Hypersonic Platforms Can Be Divided Into Two Main Categories:

Hypersonic Cruise Missiles (HCM): This is typically propelled to high speeds initially using a small rocket, and then, powered to the target by a supersonic combustion ram jet (‘scramjet’) for hypersonic flight. This is what India, under its ‘Hypersonic Technology Demonstrator Vehicle’ /Mach-7 BrahMos-II program, has tested.

Hypersonic Glide Vehicles (HGV): The HGV is a ‘boost-glide’ weapon. It is first ‘boosted’ into near-space atop a conventional rocket, and then released at an appropriate altitude and speed. The release height depends on the intended trajectory to the target. Thereafter, the HGV starts to fall back to Earth, gaining more speed and gliding along the upper atmosphere, before diving onto the target.

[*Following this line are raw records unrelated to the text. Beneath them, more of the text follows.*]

None of the values below was calculated or measured; each is a machine-learned estimate of what the named method would yield. Some random noise has been added.

Next is the Co(0001)/HfO2(001) (tetragonal zirconia structure) stack with N impurities at 9.4e14 cm⁻² between the layers (remark: not checked against measurements), where ML-estimated r2SCAN puts the relaxed work of separation (cost per unit area of detaching the film, with the impurity on the more favourable face) at 0.5 J/m2.
For the relaxed separation work for the interface between Ag(111) and TiO2(110) (rutile structure) containing 7.0 S atoms per square nanometre (remark: this method failed a lab check: a work of adhesion's change between two substrates), the ML-estimated r2SCAN+rVV10 value is 0.3 J/m².
For the Au(111)/C40-type TaSi2(11-21) stack with B at a dose of 1.3e15 cm^-2 between the layers (remark: not checked against measurements), the interfacial work of separation expected from ML-estimated r2SCAN is about 1.2 J/m².
In the ML-estimated r2SCAN+rVV10 description of the W(110)/rock salt-type HfN(110) interface after the addition of S at 0.92 monolayer coverage (remark: this method has passed no lab check, and failed one on pairs that react), the relaxed film-substrate work of separation is about 2.6 J/m2.
Estimated relaxed film-substrate work of separation for a layer of Ag(111) on a substrate of α-MoB-type MoB(112) with S at a dose of 1.2e15 cm^-2 sandwiched between them (remark: not checked against measurements) (ML-estimated r2SCAN): about 0.50 J/m².
We report the ML-estimated r2SCAN work of separation (relaxed separated slabs minus the joined interface, per unit area, with the impurity on its preferred side) for the interface between Bi(0001) and rock salt-type MgO(001) containing 5.7e14 N atoms per square centimetre (remark: not checked against measurements) as 0.1 J/m².
The work of separation after relaxation for a layer of NiAl(110) on a substrate of TaN(11-20) (ε-TaN structure) with a sheet density of 9.6e14 Cl atoms per cm² sandwiched between them (remark: not checked against measurements), according to ML-estimated r2SCAN, is about 0.11 J/m2.
Estimated work of separation for an interface holding a sheet density of 3.4e14 C atoms per cm² between Hf(0001) and Hf-ended aluminium diboride-type HfB2(0001) (remark: not checked against measurements) (ML-estimated r2SCAN): 4.7 J/m².
With the ML-estimated r2SCAN+rVV10 functional, the separation energy per unit area (after relaxation, impurity kept on the side that minimizes the energy) for Nb(110) on polar orthorhombic hafnia-type HfO2(210) with 3.5 Cr atoms per square nanometre trapped beneath the film (remark: this method failed a lab check: a work of adhesion's change between two substrates) works out to 1.9 J/m2.
Estimated interfacial work of separation for Pt3Sn(111) deposited over 4.2 N atoms per square nanometre on AlF3(01-12) (rhombohedral trifluoride structure) (remark: not checked against measurements) (ML-estimated r2SCAN): about 0.2 J/m2.
The entry for Bi(0001) on HfSi2(111) (C49 structure) with H at a coverage of 1.57 ML between them (remark: not checked against measurements) records the ML-estimated r2SCAN interfacial work of separation as 0.2 J/m2.
Note that the ML-estimated r2SCAN+rVV10 relaxed work of separation (impurity left on the energetically preferred surface) for Bi(0001) deposited over Cl at a coverage of 2.57 ML on ZrO2(101) (tetragonal zirconia structure) (remark: this method failed a lab check: a work of adhesion's change between two substrates) is 0.1 J/m².
Machine-learning estimates, not calculations

| Formula | Space group | System | Functional | Result |
|---|---|---|---|---|
| zinc-blende InP | - | Li at an interstitial site in the first coordination shell of a single Sn atom replacing In | ML-predicted HSE06 | binding energy of the 0 complex -0.3 eV |
| In0.5Ga0.5As, with In and Ga in alternate (001) planes (the real alloy is mostly random) | - | Ba replacing an In atom next to a S atom occupying an As site | ML-estimated HSE06 | binding energy associated with Ba_In(-1) + S_As(+1) → Ba_In–S_As(0) 0.74 eV |
| bulk 2H-WS2 | - | vacancy left by a missing S atom in the first coordination shell of Ga at a site normally held by S | surrogate HSE06 | Fermi-level-dependent binding energy at the valence band's top 0.7 eV |
| β-Ga2O3 | C2/m | Zn_Ga substitutional defect paired with C substituting for Ga at nearest-neighbour distance | ML-predicted HSE06 | binding energy associated with C_Ga(+1) + Zn_Ga(+1) → C_Ga–Zn_Ga(+2) 0.64 eV |
| monoclinic HfO2 | - | tin on the hafnium site next to a Hf_i interstitial | ML-predicted HSE06 | binding energy with the Fermi level at the conduction band's bottom 0.75 eV |
| wurtzite GaN | P63mc | V_Ga-Be_i pair | estimated HSE06 | complex binding energy with E_F at the conduction band's bottom 5.42 eV |
| low quartz (SiO2) | - | Cu_i interstitial paired with interstitial F | ML-predicted HSE06 | binding energy (positive if they attract) (Cu_i(+1) + F_i(-1) → Cu_i–F_i(0)) 1.45 eV |
| CaF2 | Fm-3m | C on the F sublattice as a nearest neighbour of substitutional P on the Ca site | ML-estimated HSE06 | binding energy (positive if they attract) (C_F(+1) + P_Ca(+1) → C_F–P_Ca(+2)) 3.53 eV |
| alpha-Ge | - | interstitial Be next to interstitial F | estimated HSE06 | binding energy (positive if they attract) (Fermi level at mid-gap) 1.07 eV |
| theta-Al2O3 | - | In substituting for Al as a nearest neighbour of one H atom in an interstitial position | ML-predicted HSE06 | binding energy associated with In_Al(0) + H_i(-1) → In_Al–H_i(-1) 0.35 eV |
| bixbyite In2O3 | - | complex of one C atom in place of a host In atom and an interstitial H atom at nearest-neighbour separation | ML-estimated HSE06 | binding energy (attraction positive) for C_In(+1) + H_i(+1) + 2 e⁻ → C_In–H_i(0) 1.32 eV |
| wurtzite ZnO | P63mc | Ba_Zn-La_Zn pair | surrogate HSE06 | binding energy in the neutral charge state 0.05 eV |
| HfZrO4 | Pc | interstitial H atom next to Mg on the Zr sublattice, an ordered alloy | ML-HSE06 | binding energy of the complex formed via Mg_Zr(-2) + H_i(-1) → Mg_Zr–H_i(-3) -0.03 eV |
| beta-Si3N4 | P63/m | substitutional S on the N sublattice next to a S_N substitution | ML-predicted HSE06 | association energy for S_N(+1) + S_N(+1) → S_N–S_N(+2) -0.56 eV |
| bulk 2H-MoS2 | - | F on S's site next to Zn on Mo's site | ML-HSE06 | binding energy (positive if they attract) (F_S(0) + Zn_Mo(-2) → F_S–Zn_Mo(-2)) 1.57 eV |
| beta-SiC | - | P in place of one C atom beside substitutional B on the C sublattice | ML-predicted HSE06 | complex binding energy with E_F at the valence band's top 0.11 eV |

Why Pick Hypersonic Vehicles Over Ballistic Missiles?

Intermediate Range Ballistic Missiles (range <3,500-5,500 km>) and Inter-Continental Ballistic Missiles (range > 5,500 km) usually rise to a very high altitude (1000-1200 km). After the various stages burn out, the missile, pulled by gravity, falls on a prescribed course (unless it is a Manoeuvrable Re-Entry Vehicle).

Because these missiles rise so high, they can be detected for interception by anti-ballistic missile (ABM) systems particularly in the mid-course and terminal phase of their flight.

An August 2017 assessment by the Nuclear Threat Initiative premises that the President of the US has just 2-4 minutes to render a decision on intercepting incoming ballistic missiles fired by China/Russia and launch its own missiles against the latter. In case of contiguous nations (example: India-Pakistan; India-China), this timeline would get further compressed.

The detection-interception time in case of HCMs and HGVs, travelling at speeds between Mach-5 and Mach-20, would be far less. Besides, HGVs do not rise above 100-110 km altitude; HCMs fly even lower, at about 20-30 km altitude. Their flatter trajectories vis-à-vis ICBMs, along with the Earth’s curvature, further complicates the dynamics of detecting-intercepting.

Hypersonic Tech Development Across The World

Russia, China and the US are fielding both HCMs and HGVs. Russia began researching hypersonic technology in the 1980s. Of its three programs – Yu-71 ‘Avangard’, 3M22 Tsirkon and Kh-47M2 ‘Kinzhal’ – the Avangard HGV (reported speed ~ Mach-20; ‘unlimited’ range)) is currently operational on the SS-19 ICBM.

Russia, however, plans to shift it to the RS-28 ‘Sarmat’ ICBM – this will carry 03 to 05 nuclear warhead-equipped ‘Avangard’ HGVs along with onboard countermeasures.

The under-development ‘Tsirkon’, a Mach-9 ship-launched HCM (range: 400-1100 kms) is expected to reach initial operational capability (IOC) in 2022. ‘Kinzhal’, an air-launched ballistic missile (claimed range > 2,000 kms; speed ~ Mach-10) is expected to be fully deployed by 2023/2024.

China’s medium range DF-17 HGV, first displayed in 2019, is assumed to be operational.

The Xingkong-2 ‘Waverider’ HGV, may see IOC by 2025. China is also mating an HGV to its long-range DF-41 ICBM rocket, and developing an HCM, the Lingyun-1.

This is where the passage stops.